Meta Data Cleaning

Database connection: First we connect to the database with pymysql. We have created a database.py class to control the connection.


In [1]:
from database import Database
database = Database(
    '<host name>',
    '<database name>',
    '<user name>',
    '<password>',
    'utf8mb4'
)
connection = database.connect_with_pymysql()

Now we will import the questions from the database and clean those data. The cleaning includes the following steps: Step 1: Decode the data, remove specials character Step 2: Remove punctuation mark Step 3: Remove extra whitespace

After that we will update the clean data in our database.
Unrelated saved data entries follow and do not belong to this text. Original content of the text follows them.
# Simulated properties of Ge2Bi3Sb3F32, polymorph S7

The nominal charges in Ge2Bi3Sb3F32 are Ge +4, Bi +3, Sb +5 and F -1. A structure search gave the polymorphs and their orderings their names. “The learned potential” is the interatomic potential of that search. These logs supplement a report on the compound, whose other calculations supply the inputs that aren't derived here.

S7, an ordered state, as relaxed in r²SCAN+rVV10 with no U, in fractional coordinates:
P1; a 8.404, b 8.503, c 9.518, α 64.4, β 69.9, γ 87.2
Ge 0.607 0.385 0.316
Ge 0.905 0.291 0.990
Bi 0.289 0.284 0.129
Bi 0.648 0.916 0.138
Bi 0.467 0.107 0.732
Sb 0.551 0.637 0.681
Sb 0.135 0.766 0.215
Sb 0.000 0.067 0.645
F 0.388 0.216 0.918
F 0.028 0.643 0.443
F 0.098 0.176 0.404
F 0.045 0.857 0.634
F 0.933 0.494 0.826
F 0.742 0.204 0.941
F 0.169 0.563 0.176
F 0.130 0.990 0.220
F 0.979 0.291 0.632
F 0.827 0.084 0.181
F 0.567 0.943 0.932
F 0.240 0.896 0.975
F 0.571 0.758 0.451
F 0.071 0.193 0.900
F 0.921 0.779 0.187
F 0.351 0.758 0.240
F 0.778 0.068 0.627
F 0.224 0.085 0.655
F 0.715 0.369 0.117
F 0.572 0.149 0.439
F 0.760 0.748 0.634
F 0.471 0.396 0.505
F 0.649 0.440 0.661
F 0.508 0.522 0.920
F 0.413 0.372 0.273
F 0.448 0.075 0.215
F 0.795 0.398 0.350
F 0.452 0.834 0.719
F 0.632 0.618 0.188
F 0.327 0.546 0.740
F 0.034 0.353 0.081
F 0.900 0.941 0.883
Ge has 6 F at 1.71–1.93 Å; Bi has 7 to 9 F at 2.21–2.62 Å (uncounted ones from 2.69); Sb has 6 F at 1.85–1.95 Å.
By those neighbours, the Ge polyhedra share corners with one another and form isolated groups; the Bi polyhedra share corners with one another and form isolated groups; no two Sb share an anion. All the bonds between cations and anions together form a three-dimensional network.

A calculation below may use another cell or other axes, or relax the structure again.

## Thermal expansion and heat capacity of polymorph S7

The phonons here are calculated in the learned interatomic potential that was used for the structure search.

A harmonic crystal doesn't expand. A real one does because its frequencies change with strain, so that straining it can lower the phonons' free energy at the cost of some elastic energy. Two routes are taken. The first expands to first order about the static structure, which gives every direction. The second finds the least of the free energy over several volumes, which also gives the bulk modulus against temperature, but it keeps the static shape of the cell at each volume. Neither includes the change of frequency that the phonons' own amplitudes bring.

### Polymorph S7

The structure (P1, 40 atoms) was taken from DFT and relaxed again in the learned potential, since phonons need a structure at rest in the forces that are used. Its volume went from 14.308 to 14.389 Å³ per atom, a change of 0.6%, and the furthest that an atom moved within the cell was 0.121 Å. The conventional cell is then a = 8.449, b = 8.504 and c = 9.523 Å, with α = 64.4°, β = 69.9° and γ = 87.3°.

The force constants come from moving each of the 40 atoms of the primitive cell by ±0.02 Å along three axes, in a supercell of 2840 atoms whose shortest repeat is 36.6 Å. On a mesh of 8×8×8 wave vectors, which avoids Γ, the frequencies reach 23.33 THz and average 9.02 THz. As interpolated, the lowest is imaginary, at 0.14i THz, and the 0.01% of the modes that are imaginary or under 0.1 THz are left out of every sum.

The softest interpolated modes were calculated again in supercells that hold their wave vectors, which are given in the conventional cell's reciprocal axes.

| q | Atoms in the supercell | Lowest mode as interpolated (THz) | Calculated directly (THz) |
| --- | --- | --- | --- |
| (−1/16, 1/16, 1/16) | 640 | 0.14i | 0.20 |
| (0, 0, 1/8) | 320 | 0.08i | 0.23 |

The mesh's modes are spread as follows, per atom of the crystal. Each mode is divided among the elements by their shares of its kinetic energy.

| Frequency (THz) | All | F | Ge | Sb | Bi |
| --- | --- | --- | --- | --- | --- |
| 0.00 to 0.78 | 0.0315 | 0.0121 | 0.0022 | 0.0060 | 0.0113 |
| 0.78 to 1.56 | 0.1437 | 0.0630 | 0.0094 | 0.0282 | 0.0431 |
| 1.56 to 2.33 | 0.1906 | 0.1055 | 0.0106 | 0.0346 | 0.0398 |
| 2.33 to 3.11 | 0.2323 | 0.1553 | 0.0098 | 0.0260 | 0.0411 |
| 3.11 to 3.89 | 0.1828 | 0.1283 | 0.0084 | 0.0135 | 0.0327 |
| 3.89 to 4.67 | 0.1187 | 0.0797 | 0.0087 | 0.0045 | 0.0258 |
| 4.67 to 5.44 | 0.1407 | 0.1217 | 0.0068 | 0.0030 | 0.0093 |
| 5.44 to 6.22 | 0.1752 | 0.1598 | 0.0057 | 0.0035 | 0.0063 |
| 6.22 to 7.00 | 0.1527 | 0.1420 | 0.0025 | 0.0030 | 0.0053 |
| 7.00 to 7.78 | 0.0996 | 0.0907 | 0.0037 | 0.0039 | 0.0013 |
| 7.78 to 8.55 | 0.1743 | 0.1507 | 0.0049 | 0.0176 | 0.0011 |
| 8.55 to 9.33 | 0.2553 | 0.2200 | 0.0071 | 0.0256 | 0.0025 |
| 9.33 to 10.11 | 0.1396 | 0.1229 | 0.0074 | 0.0078 | 0.0014 |
| 10.11 to 10.89 | 0.0877 | 0.0771 | 0.0088 | 0.0008 | 0.0010 |
| 10.89 to 11.66 | 0.0617 | 0.0490 | 0.0119 | 0.0001 | 0.0006 |
| 11.66 to 12.44 | 0.0554 | 0.0493 | 0.0054 | 0.0001 | 0.0006 |
| 12.44 to 13.22 | 0.0329 | 0.0314 | 0.0011 | 0.0002 | 0.0003 |
| 13.22 to 14.00 | 0.0250 | 0.0239 | 0.0006 | 0.0001 | 0.0004 |
| 14.00 to 14.77 | 0.0264 | 0.0257 | 0.0005 | 0.0001 | 0.0001 |
| 14.77 to 15.55 | 0.0720 | 0.0702 | 0.0004 | 0.0012 | 0.0002 |
| 15.55 to 16.33 | 0.0403 | 0.0373 | 0.0021 | 0.0008 | 0.0001 |
| 16.33 to 17.11 | 0.0677 | 0.0613 | 0.0042 | 0.0021 | 0.0001 |
| 17.11 to 17.89 | 0.0542 | 0.0485 | 0.0023 | 0.0034 | 0.0001 |
| 17.89 to 18.66 | 0.0853 | 0.0727 | 0.0046 | 0.0079 | 0.0001 |
| 18.66 to 19.44 | 0.0628 | 0.0545 | 0.0035 | 0.0047 | 0.0001 |
| 19.44 to 20.22 | 0.0701 | 0.0609 | 0.0017 | 0.0074 | 0.0001 |
| 20.22 to 21.00 | 0.0887 | 0.0810 | 0.0038 | 0.0038 | 0.0001 |
| 21.00 to 21.77 | 0.0326 | 0.0261 | 0.0061 | 0.0004 | 0.0000 |
| 21.77 to 22.55 | 0.0444 | 0.0364 | 0.0003 | 0.0078 | 0.0000 |
| 22.55 to 23.33 | 0.0556 | 0.0431 | 0.0056 | 0.0069 | 0.0000 |

#### Heat capacity and entropy

With x = hν/kT, a mode adds k·x²eˣ/(eˣ − 1)² to the heat capacity, k[x/(eˣ − 1) − ln(1 − e⁻ˣ)] to the entropy, and hν/2 + kT ln(1 − e⁻ˣ) to the free energy. These are averaged over the mesh, and given per atom. The mean square frequency is 119.97 THz², which corresponds to a Debye temperature of (h/k)·√(5⟨ν²⟩/3) = 679 K.

| T (K) | Free energy (meV) | Energy (meV) | Entropy (k) | Cv (k) | Cv (J/(g K)) |
| --- | --- | --- | --- | --- | --- |
| 0 | 55.94 | 55.94 | 0.0000 | 0.0000 | 0.0000 |
| 30 | 55.81 | 56.23 | 0.1644 | 0.3159 | 0.0602 |
| 40 | 55.62 | 56.57 | 0.2768 | 0.4723 | 0.0900 |
| 50 | 55.33 | 57.04 | 0.3984 | 0.6217 | 0.1185 |
| 75 | 54.13 | 58.76 | 0.7170 | 0.9661 | 0.1841 |
| 100 | 52.24 | 61.17 | 1.0370 | 1.2649 | 0.2410 |
| 125 | 49.67 | 64.18 | 1.3471 | 1.5158 | 0.2888 |
| 150 | 46.44 | 67.67 | 1.6425 | 1.7253 | 0.3287 |
| 200 | 38.17 | 75.84 | 2.1858 | 2.0481 | 0.3902 |
| 250 | 27.69 | 85.19 | 2.6688 | 2.2764 | 0.4338 |
| 300 | 15.25 | 95.37 | 3.0990 | 2.4391 | 0.4648 |
| 350 | 1.05 | 106.14 | 3.4843 | 2.5564 | 0.4871 |
| 400 | −14.72 | 117.35 | 3.8316 | 2.6425 | 0.5035 |
| 450 | −31.92 | 128.88 | 4.1467 | 2.7069 | 0.5158 |
| 500 | −50.42 | 140.65 | 4.4346 | 2.7560 | 0.5251 |
| 600 | −90.88 | 164.72 | 4.9435 | 2.8241 | 0.5381 |
| 700 | −135.42 | 189.26 | 5.3824 | 2.8677 | 0.5464 |
| 800 | −183.49 | 214.10 | 5.7673 | 2.8971 | 0.5520 |
| 900 | −234.69 | 239.16 | 6.1098 | 2.9177 | 0.5560 |
| 1000 | −288.69 | 264.37 | 6.4181 | 2.9328 | 0.5588 |

The lattice's heat capacity in S7 (left), and the density of the phonons from which it comes, divided among the elements by their shares of each mode's kinetic energy (right). The curve at constant pressure ends before the strain from warming passes 1.7% in the mean or 3% in one direction.

#### Stiffness

The cell was strained by ±0.6% in each of the six Voigt directions, with shears as engineering strains, and its atoms were relaxed each time. x, y and z are the Cartesian axes in which the conventional cell's unit vectors are a = (1.000, 0.000, 0.000), b = (0.047, 0.999, 0.000), c = (0.343, 0.416, 0.842). Stresses are in GPa, and positive in tension.

| Strain | xx | yy | zz | yz | xz | xy | Energy (meV/atom) | Largest shift (Å) |
| --- | --- | --- | --- | --- | --- | --- | --- | --- |
| +xx | 0.263 | 0.103 | 0.067 | −0.006 | 0.017 | 0.011 | 0.073 | 0.034 |
| −xx | −0.305 | −0.107 | −0.071 | 0.005 | −0.017 | −0.012 | 0.081 | 0.032 |
| +yy | 0.108 | 0.296 | 0.176 | 0.003 | 0.013 | 0.018 | 0.083 | 0.033 |
| −yy | −0.106 | −0.354 | −0.173 | 0.003 | −0.008 | −0.017 | 0.093 | 0.028 |
| +zz | 0.067 | 0.166 | 0.364 | 0.036 | −0.003 | 0.006 | 0.099 | 0.039 |
| −zz | −0.069 | −0.179 | −0.370 | −0.037 | −0.002 | −0.008 | 0.100 | 0.046 |
| +yz | −0.005 | −0.003 | 0.036 | 0.081 | −0.006 | 0.003 | 0.023 | 0.018 |
| −yz | 0.005 | 0.000 | −0.037 | −0.080 | 0.006 | −0.004 | 0.023 | 0.019 |
| +xz | 0.016 | 0.008 | −0.001 | −0.005 | 0.073 | −0.003 | 0.021 | 0.018 |
| −xz | −0.018 | −0.010 | 0.000 | 0.006 | −0.073 | 0.003 | 0.021 | 0.018 |
| +xy | 0.011 | 0.016 | 0.007 | 0.004 | −0.003 | 0.083 | 0.024 | 0.016 |
| −xy | −0.012 | −0.019 | −0.007 | −0.003 | 0.003 | −0.083 | 0.024 | 0.016 |

Each column of the stiffness is the difference between two such stresses over 0.012. So C₁₁ = (0.263 − (−0.305))/0.012 = 47.4 GPa. Making the matrix symmetric and giving it the relaxed structure's symmetry changes no entry by more than 0.2 GPa.

| C (GPa) | xx | yy | zz | yz | xz | xy |
| --- | --- | --- | --- | --- | --- | --- |
| xx | 47.4 | 17.7 | 11.5 | −0.9 | 2.8 | 1.9 |
| yy | 17.7 | 54.1 | 28.9 | −0.1 | 1.6 | 2.9 |
| zz | 11.5 | 28.9 | 61.2 | 6.1 | −0.1 | 1.2 |
| yz | −0.9 | −0.1 | 6.1 | 13.4 | −1.0 | 0.6 |
| xz | 2.8 | 1.6 | −0.1 | −1.0 | 12.2 | −0.5 |
| xy | 1.9 | 2.9 | 1.2 | 0.6 | −0.5 | 13.8 |

Its least eigenvalue is 11.3 GPa, so it resists every strain. Its inverse is the compliance S, and one over the sum of S's upper left nine entries is the static bulk modulus under even pressure, 29.2 GPa.

#### Grüneisen parameters

The force constants were calculated again in each of the twelve strained cells. A mode with eigenvector e and angular frequency ω then has γᵢ = −⟨e|∂D/∂εᵢ|e⟩/(2ω²) = −∂ln ω/∂εᵢ, where D is the dynamical matrix, and its volume parameter is the mean of γ along x, y and z. The optical modes at Γ are these. Modes within 0.005 THz share their mean. No separate long-range electric term is added to the phonons, so the splitting of longitudinal from transverse optical modes is missing at Γ and rough near it.

| Mode | THz | Mostly | γ xx | γ yy | γ zz | γ volume |
| --- | --- | --- | --- | --- | --- | --- |
| 4 | 1.21 | F 53% | −2.38 | 5.79 | −4.60 | −0.40 |
| 5 | 1.24 | Bi 55% | 5.20 | 1.79 | −0.52 | 2.16 |
| 6 | 1.41 | F 64% | 0.96 | 1.72 | −2.84 | −0.05 |
| 7 | 1.51 | F 40% | −0.44 | 3.67 | −1.68 | 0.52 |
| 8 | 1.61 | F 58% | 3.54 | 2.52 | 1.13 | 2.40 |
| 9 | 1.65 | F 38% | 1.78 | 1.00 | 0.47 | 1.08 |
| 10 | 1.87 | F 42% | 2.01 | 1.06 | 2.31 | 1.79 |
| 11 | 1.97 | F 69% | 1.23 | 0.85 | 3.47 | 1.85 |
| 12 | 1.99 | F 63% | 2.37 | 1.22 | 0.61 | 1.40 |
| 13 | 2.14 | F 66% | 2.61 | 2.08 | 1.53 | 2.07 |
| 14 | 2.15 | F 54% | 2.16 | 1.13 | 1.20 | 1.50 |
| 15 | 2.34 | F 48% | 0.78 | 2.26 | 1.79 | 1.61 |
| 16 | 2.41 | F 65% | 1.42 | 1.26 | 1.00 | 1.23 |
| 17 | 2.47 | F 62% | 2.43 | 0.68 | 2.96 | 2.02 |
| 18 | 2.56 | F 65% | 2.14 | 2.05 | 2.17 | 2.12 |
| 19 | 2.68 | F 67% | 0.36 | 1.26 | 0.59 | 0.74 |
| 20 | 2.73 | F 73% | 1.83 | 0.86 | 1.23 | 1.31 |
| 21 | 2.80 | F 68% | 0.31 | 1.68 | 1.83 | 1.28 |
| 22 | 2.91 | F 54% | 0.87 | 0.69 | 1.56 | 1.04 |
| 23 | 2.93 | F 77% | 0.40 | 0.89 | 1.48 | 0.92 |
| 24 | 3.08 | F 69% | 1.19 | 0.38 | 1.51 | 1.03 |
| 25 | 3.17 | F 66% | 0.59 | 1.32 | 2.42 | 1.44 |
| 26 | 3.19 | F 74% | 1.56 | 1.80 | 0.75 | 1.37 |
| 27 | 3.34 | F 61% | 1.05 | 1.31 | 1.11 | 1.16 |
| 28 | 3.42 | F 74% | 0.18 | 2.38 | 1.86 | 1.47 |
| 29 | 3.52 | F 75% | 0.29 | 2.27 | 2.07 | 1.54 |
| 30 | 3.62 | F 65% | 0.92 | 1.71 | 0.96 | 1.19 |
| 31 | 3.66 | F 84% | −0.04 | 0.87 | 0.15 | 0.33 |
| 32 | 3.76 | F 84% | 0.58 | 0.77 | 0.03 | 0.46 |
| 33 | 4.03 | F 79% | 1.58 | 0.96 | 0.36 | 0.97 |
| 34 | 4.16 | F 58% | 0.70 | 0.88 | 0.44 | 0.67 |
| 35 | 4.27 | F 49% | 0.57 | 2.44 | 0.28 | 1.10 |
| 36 | 4.30 | F 66% | 0.84 | 0.98 | 1.02 | 0.95 |
| 37 | 4.74 | F 84% | 0.36 | 0.51 | 0.16 | 0.35 |
| 38 | 4.85 | F 75% | 0.38 | 0.56 | −0.17 | 0.25 |
| 39 | 5.00 | F 93% | −0.42 | 0.65 | 0.11 | 0.11 |
| 40 | 5.20 | F 90% | 0.11 | 0.04 | −0.15 | 0.00 |
| 41 | 5.32 | F 91% | 0.32 | 0.34 | −0.33 | 0.11 |
| 42 | 5.42 | F 90% | 0.49 | 1.14 | −0.13 | 0.50 |
| 43 | 5.47 | F 92% | 0.36 | 0.34 | 0.64 | 0.45 |
| 44 | 5.59 | F 91% | 0.59 | 0.83 | 0.90 | 0.77 |
| 45 | 5.68 | F 95% | 0.63 | 0.58 | 1.13 | 0.78 |
| 46 | 5.84 | F 93% | 0.24 | 0.39 | 0.31 | 0.31 |
| 47 | 5.87 | F 95% | 0.69 | 0.87 | 0.44 | 0.67 |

Finally we will close the database connection.


In [2]:
from preprocessor import Decoder, Cleaner
# decoder instance
decoder = Decoder()
    
if connection:
    try:
        with connection.cursor() as cursor:
            # example: decode all questions
            for data in decoder.decode_in_range(cursor, 'questions', 'body', 1, 99478):
                if data:
                    if all(data):
                        try:
                            # example: punctuation remove
                            cleaned_data = Cleaner.punctuation_remover(data[1])
                            # example: whitespace reomve
                            cleaned_data = Cleaner.whitespace_remover(cleaned_data)
                            sql = "UPDATE questions SET body='" + cleaned_data + "' WHERE id= "+str(data[0])
                            cursor.execute(sql)
                            connection.commit()
                        except Exception:
                            print "Exception in updating id " + str(data[0])
    finally:
        connection.close()

After that we will update our database with the clean data on which we will continue our further analysis.